Could you describe the evolution of the Tahoun Law Firm since it was founded? How do you see the Firm evolving in the future?
My father was a General and when he got his pension he established a law firm for criminal cases. When he passed away I was still in the field of corporate law, so the Firm was closed for a while and then I re-established it. I restructured the whole idea of Tahoun Law Firm to provide corporate legal services.
We did this in 2010 and the market was booming – I had plenty of clients. Actually the people who really supported me to open the Firm were businesspeople. I secured four or five clients on a permanent retainer basis, so I was encouraged to start. Now we have 17 lawyers in the Firm so the growth has been rapid.
How do you see the Firm evolving in the future?
I am thinking of building a structure for our senior lawyers to be partners. I deal with management in a very democratic way to ensure that my staff participate fully. It enhances their work to know all the rules of how the company functions and giving them percentages in the Firm incentivizes them. I want to create a culture of ownership, not to remain a one-man show. I have another new project in mind but am currently researching to see how that could work.
In this country you can be helpful or an obstacle. I think about things from a positive perspective. Let’s be frank, we have a very bad education system – often our education and certificates do not match international standards. I’m thinking about having international accreditation for specific sectors to help them fit into the market. We have a catastrophe in the nursing sector and when it comes to information technology. We don’t have the appropriate calibre of professionals in mechanics, the legal or paralegal professions. There are a lot of sectors that are badly needed in the market, for which we really don’t have appropriate education.
What do you see as being the major challenges to managing a law firm in Egypt?
There are so many! If was in any other country I would have been in a much better situation. I have always had to put in double the effort to make my business fly. Sometimes the challenges come from peers, who feel threatened by a successful woman. Throughout my career, people would fight with me and act as though, because I’m a woman, I shouldn’t have reached the level I did. Even when I opened this law firm, there were some people from within the industry who tried to attack me, or tried to steal lawyers and clients who were working with me.
The government also does not provide help in terms of starting your own organisation.
I usually don’t listen to people who challenge me or threaten me. What I care about is what I will do tomorrow and I get frustrated if don’t do something new every day. And I want to build something for others to gain from. I am always very happy when I see law students or associates who end up being stars in the market because of the time they spent with me. I feel that this enriched them so much in a year or two that it’s as though I started to have graduates, because I am deeply committed to anyone coming from this law firm having a rich skill set – in terms of drafting, negotiating, handling files. I don’t like to see my people having less than what is required in the market. I focus on them gaining the appropriate experience.
What qualities do you look for in prospective employees?

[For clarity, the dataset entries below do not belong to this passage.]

Estimates, from a fitted model

Table. ML-estimated temperature of fusion [K].
Ag9Bi5GeTe13 | 804
Yb0.4Tl0.6 | 1070
Pb2Se0.85I2O0.15 | 809
scandium bromide | 1009
CsGe3 | 787
BeGa2O4 | 1906
NdCd2 | 1307
Si2MoH10O6 | 529
SmSBr | 1451
AsCLiS | 683
MoPd4 | 1600
Lu3Al5Te12 | 1273
CrAg(SbS3)2 | 957
Cs2SF6 | 596
CuAg2Sn3I6Cl4 | 540
NiK2 | 577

{"compound": "Ti₂V", "space_group": "I4/mcm, tetragonal", "method": "ML-r2SCAN", "interband ε2 at 3 eV": 18.8}
{"compound": "WMoGa2", "space_group": "Amm2", "method": "ML-r2SCAN", "interband ε2 at 3 eV": 16.1}
{"compound": "ScWMn₂", "space_group": "P4/mmm, tetragonal", "method": "ML-r2SCAN", "interband ε2 at 3 eV": 18.8}
{"compound": "Pd₃PtS₄", "space_group": "P2₁/c, monoclinic", "method": "ML-r2SCAN", "interband ε2 at 3 eV": 12.1}
{"compound": "La₄CSeS₂", "space_group": "P2/m, monoclinic", "method": "ML-r²SCAN+rVV10", "interband ε2 at 3 eV": 3.47}
{"compound": "InV2Ga2", "space_group": "Cc", "method": "ML-r2SCAN", "interband ε2 at 3 eV": 21.1}
{"compound": "La₃GdP₄", "space_group": "Cmmm, orthorhombic", "method": "ML-r2SCAN", "interband ε2 at 3 eV": 8.1}
{"compound": "BaTaPd₂Mg₄", "space_group": "R-3m, rhombohedral", "method": "ML-r2SCAN", "interband ε2 at 3 eV": 8.1}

You realise in the first three months who is worth investing in. You notice who has discipline; and you look at levels of responsibility and how eager the person is to learn. If he is giving time to his profession, if he loves his profession, he could transform in no time. This is a job that greatly affects people and their businesses, so you have to be very careful with what you advise people. Good advice could result in someone creating hundreds of jobs; bad advice could put someone out of business.